Comcast says the company should begin deploying symmetrical (equal upstream, downstream throughput) broadband speeds in the next year or two. One of the key disadvantages of cable has long been its top-heavy nature, or the fact users' upstream speeds are notably slower than their downstream speeds. Initially offering 5 Gbps down and 1 Gbps up, and with plans to nudge that to 10 Gbps down, 1 Gbps up -- the DOCSIS 3.1 standard goes a long way in pushing cable broadband into fiber to the home territory.
After that though, CableLabs will be pushing operators toward "full duplex" technology that should upgrade the existing DOCSIS 3.1 standard to support symmetrical speeds.
Speaking at the Deutsche Bank 2017 Media & Telecom Conference this week, Comcast Cable boss Neil Smit reiterated that the focus right now is delivering gigabit-capable cable broadband connections using the DOCSIS 3.1 upgrade. Comcast currently is offering gigabit speeds using this technology in Atlanta, Chicago, Detroit, Nashville. After that, Smit said DOCSIS duplex will be the company's primary focus.

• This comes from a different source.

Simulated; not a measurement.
{"series": "Adsorption of AlMe3 on β-Ga₂O₃(010)", "what_changes": "how the surface is ended", "about": "These values are gathered from the members' own records, and the series may have further members that aren't given here. A pair of members is compared in the methods that have both. The methods disagree on it if two put it in opposite orders, each by more than any stated margin, and it's otherwise too close to tell if one is within that margin. Signs are counted likewise. A percentage is null where the mean size is within the margin. Agreement between methods doesn't show that they're right.", "quantities": [{"quantity": "adsorption energy, in eV", "methods_and_checks": ["Plane-wave PAW DFT, with one adsorbate in a periodic slab's cell. A learned potential proposed the poses, r²SCAN+rVV10 relaxed the best, and the other functionals took its lowest structure, which they relaxed again on metals and left as it was elsewhere, so another form may be lower in them. Each value is for the lowest structure found in which the adsorbate stays whole, counted from the clean slab and the free adsorbate, and is negative for binding. A member that reacted in every start has no such value, and is missing. Reactions weren't searched for and no barrier was calculated, so a member with no remark on a lower product may be only metastable too. Members can also differ in their cell, as each one's coverage shows, and unlike surfaces in their slab's thickness and in how fully they're ended."], "members": [{"member": "bare β-Ga₂O₃(010)", "note": "0.7 per nm²; Al bonded to the surface's O at 1.76 Å, with 1 Al–C bond much stretched; counted from a metastable form of the clean slab; counted from the monomer, though its vapour can be largely dimers; the search also met a lower product of a reaction, at -4.84 eV in r²SCAN+rVV10; its class is unchecked against measurements; its own record has a doubt", "r²SCAN+rVV10": -2.72, "rev-vdW-DF2": -2.31, "RPBE-D3": -2.09, "HSE06-D3": -2.7, "ωB97M-V": -2.73}, {"member": "fluorinated β-Ga₂O₃(010), with 2.9 terminal F and 8.7 bridging F per nm²", "note": "0.7 per nm²; Al bonded to the surface's F at 1.74 Å, with 1 Al–C bond much stretched; counted from a metastable form of the clean slab; counted from the monomer, though its vapour can be largely dimers; the search also met a lower product of a reaction, at -3.66 eV in r²SCAN+rVV10; its class is unchecked against measurements; its own record has a doubt", "r²SCAN+rVV10": -2.13, "rev-vdW-DF2": -1.87, "RPBE-D3": -1.66, "HSE06-D3": -2.04, "ωB97M-V": -2.11}, {"member": "hydroxylated β-Ga₂O₃(010), with 5.8 terminal OH and 5.8 bridging OH per nm²", "note": "0.7 per nm²; Al bonded to the surface's O at 1.91 Å; counted from the monomer, though its vapour can be largely dimers; the search also met a lower product of a reaction, at -2.62 eV in r²SCAN+rVV10; its class is unchecked against measurements", "r²SCAN+rVV10": -1.57, "rev-vdW-DF2": -1.31, "RPBE-D3": -1.29, "HSE06-D3": -1.54, "ωB97M-V": -1.53}], "agreement": {"margin": 0.05, "all methods": {"on_each_member's_sign": {"agree": 3, "disagree": 0}, "on_each_pair's_order": {"agree": 3, "disagree": 0}}, "rev-vdW-DF2 against r²SCAN+rVV10": {"on_each_member's_sign": {"agree": 3, "disagree": 0}, "on_each_pair's_order": {"agree": 3, "disagree": 0}, "mean_difference": 0.31, "mean_absolute_difference_as_percent_of_the_mean_size": 14.5, "mean_absolute_difference_in_changes_between_members_as_percent_of_their_mean_size": 13.0}, "RPBE-D3 against r²SCAN+rVV10": {"on_each_member's_sign": {"agree": 3, "disagree": 0}, "on_each_pair's_order": {"agree": 3, "disagree": 0}, "mean_difference": 0.46, "mean_absolute_difference_as_percent_of_the_mean_size": 21.5, "mean_absolute_difference_in_changes_between_members_as_percent_of_their_mean_size": 30.4}, "HSE06-D3 against r²SCAN+rVV10": {"on_each_member's_sign": {"agree": 3, "disagree": 0}, "on_each_pair's_order": {"agree": 3, "disagree": 0}, "mean_difference": 0.0467, "mean_absolute_difference_as_percent_of_the_mean_size": 2.2, "mean_absolute_difference_in_changes_between_members_as_percent_of_their_mean_size": 6.1}, "ωB97M-V against r²SCAN+rVV10": {"on_each_member's_sign": {"agree": 3, "disagree": 0}, "on_each_pair's_order": {"agree": 3, "disagree": 0}, "mean_difference": 0.0167, "mean_absolute_difference_as_percent_of_the_mean_size": 1.1, "mean_absolute_difference_in_changes_between_members_as_percent_of_their_mean_size": 4.3}}}]}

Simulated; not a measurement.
{"formula": "ScSnTaO6", "space_group": "P4_2nm", "property": "dielectric response", "method": {"name": "r²SCAN perturbation theory, at 0 K", "program": "dft", "known_error": "In our tests against measurements, in r²SCAN, electronic permittivities under 5, in transition metals' compounds, were typically 10% off (4 crystals), and static ones from 20 to 40 were 16% off (20, mostly measured at room temperature)."}, "notes": ["The indices and the reflectance, at normal incidence, hold well below the gap and above the vibrations, and the polarisability is by Clausius and Mossotti's relation. A single permittivity is a mean over directions, and the single index and the reflectance follow from the mean electronic permittivity. The principal indices are listed lowest first, and the birefringence is their spread.", "Tensors have x along a and y in the plane of a and b, and a Born tensor is that of the atom at its site's listed position, with a row for each direction of the field. An element's sites are numbered in the structure's order.", "The listed frequencies are harmonic, at Γ and transverse, with each degenerate set given once. Stability away from Γ wasn't calculated.", "The static permittivity is for a cell that keeps its shape, so it leaves out any part from a piezoelectric strain.", "The values leave out spin–orbit coupling.", "The remaining notes are on the crystal's structure and ground state.", "In a wide-gap oxide of Ti, V, Nb, Ta, Mo or W, the gap in r²SCAN is typically 0 to 15% below the measured edge of absorption, by our tests."], "caution": "Some of these results are doubtful; see the notes after them.", "structure": {"cell": {"a": 4.769, "c": 9.457}, "sites": [["Sc", "2a", 0, 0, 0], ["Sn", "2a", 0, 0, 0.3318], ["Ta", "2a", 0, 0, 0.6678], ["O", "4c", 0.1896, 0.1896, 0.5038], ["O", "4c", 0.1945, 0.1945, 0.8228], ["O", "4c", 0.2036, 0.2036, 0.1693]], "relaxed_in": "r²SCAN", "starting_structure": "a calculated one from the Alexandria database"}, "values": {"static_permittivity": 22.2, "electronic_permittivity": 4.53, "ionic_permittivity": 17.7, "refractive_index": 2.13, "principal_refractive_indices": [2.087, 2.087, 2.209], "birefringence": 0.123, "reflectance_below_the_gap": 0.13, "electronic_polarisability_Å3_per_formula_unit": 13.9, "static_permittivity_tensor": [[22.7, 0, 0], [0, 22.7, 0], [0, 0, 21.3]], "electronic_permittivity_tensor": [[4.35, 0, 0], [0, 4.35, 0], [0, 0, 4.88]], "born_charges_e": [{"site": "Sc", "mean": 4.21, "tensor": [[4.03, -0.52, 0], [-0.52, 4.03, 0], [0, 0, 4.56]]}, {"site": "Sn", "mean": 4.61, "tensor": [[4.49, -0.45, 0], [-0.45, 4.49, 0], [0, 0, 4.87]]}, {"site": "Ta", "mean": 6.89, "tensor": [[6.58, -0.71, 0], [-0.71, 6.58, 0], [0, 0, 7.5]]}, {"site": "O1", "mean": -2.62, "tensor": [[-2.36, -1.01, 0.53], [-1.01, -2.36, 0.53], [0.44, 0.44, -3.12]]}, {"site": "O2", "mean": -2.6, "tensor": [[-2.32, -0.99, -0.52], [-0.99, -2.32, -0.52], [-0.49, -0.49, -3.14]]}, {"site": "O3", "mean": -2.64, "tensor": [[-2.86, -1.52, -0.01], [-1.52, -2.86, -0.01], [-0.1, -0.1, -2.2]]}], "infrared_active_frequencies_cm-1": [80, 130, 202, 229, 246, 257, 277, 293, 304, 335, 342, 412, 440, 466, 482, 508, 523, 546, 615, 625, 676, 798], "permittivity_that_each_adds": [0.0, 0.09, 0.83, 6.9, 0.47, 0.55, 0.77, 0.18, 0.79, 0.02, 4.8, 0.03, 0.0, 0.04, 1.32, 0.01, 0.52, 0.05, 0.3, 0.0, 0.02, 0.0], "other_optical_frequencies_cm-1": [130, 135, 200, 223, 230, 321, 325, 382, 409, 462, 549, 623, 666, 701, 823], "highest_polar_longitudinal_frequency_cm-1": 801}, "ground_state": {"method": "r²SCAN", "program": "dft", "energy_above_hull_meV_per_atom": 36, "magnetic_order": "none"}, "notes_on_the_results": {"notes": ["The k-mesh may be coarse for the vibrations. It wasn't refined further, since a small error in their forces would change the static permittivity by under 4%.", "Of the 17.7 that the ions add to the mean permittivity, 6.90 comes from the vibration at 229 cm⁻¹ (kinetic energy 81% O) and 4.80 from that at 342 cm⁻¹ (69% O, 17% Sc and 14% Sn). The lowest vibration that adds 0.1 or more is at 202 cm⁻¹ (47% Ta, 42% Sn and 11% O), and adds 0.83. The polar vibrations' mean frequency, weighted by what each adds and taken over inverse squares, is 272 cm⁻¹.", "The lowest optical vibration's kinetic energy is 70% Ta and 22% Sn, and the highest one's 99% O."]}, "run_times": {"this_property": ["r²SCAN DFPT Γ-point phonons, permittivity and Born charges with their ground state (18 atoms, 75 k-points, further k-points of its own for the field's response): 27 s on 16 vCPUs (AMD EPYC)."]}}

"We’ll get gigabit speed out of DOCSIS 3.1 rollout and then over the next 24 months, we’re going to do DOCSIS symmetrical -- DOCSIS duplex," Smit said. "(Customers) will get symmetrical speeds, multi gigabit speeds out into the network, leveraging our core network or HFC plant and we continue to roll fiber deeper into the network both with business services as well as with resi and so we feel very confident that our network is extendable and flexible and we can continue to deliver higher speed."
It's obviously too early to determine what consumers will have to pay for the honor of symmetrical bandwidth -- or whether this will necessitate Comcast making changes to its steadily expanding broadband usage caps.
Cable’s upstream has long been relegated to a limited slice of bandwidth (5 MHz to 42 MHz) referred to as a "low split." To dramatically increase upstream cable speeds, cable operators have been exploring a "mid-split" that would bump the ceiling to 85 MHz, or a "high-split" that would push it to 200 MHz. Full duplex technology would eliminate the need for these splits entirely.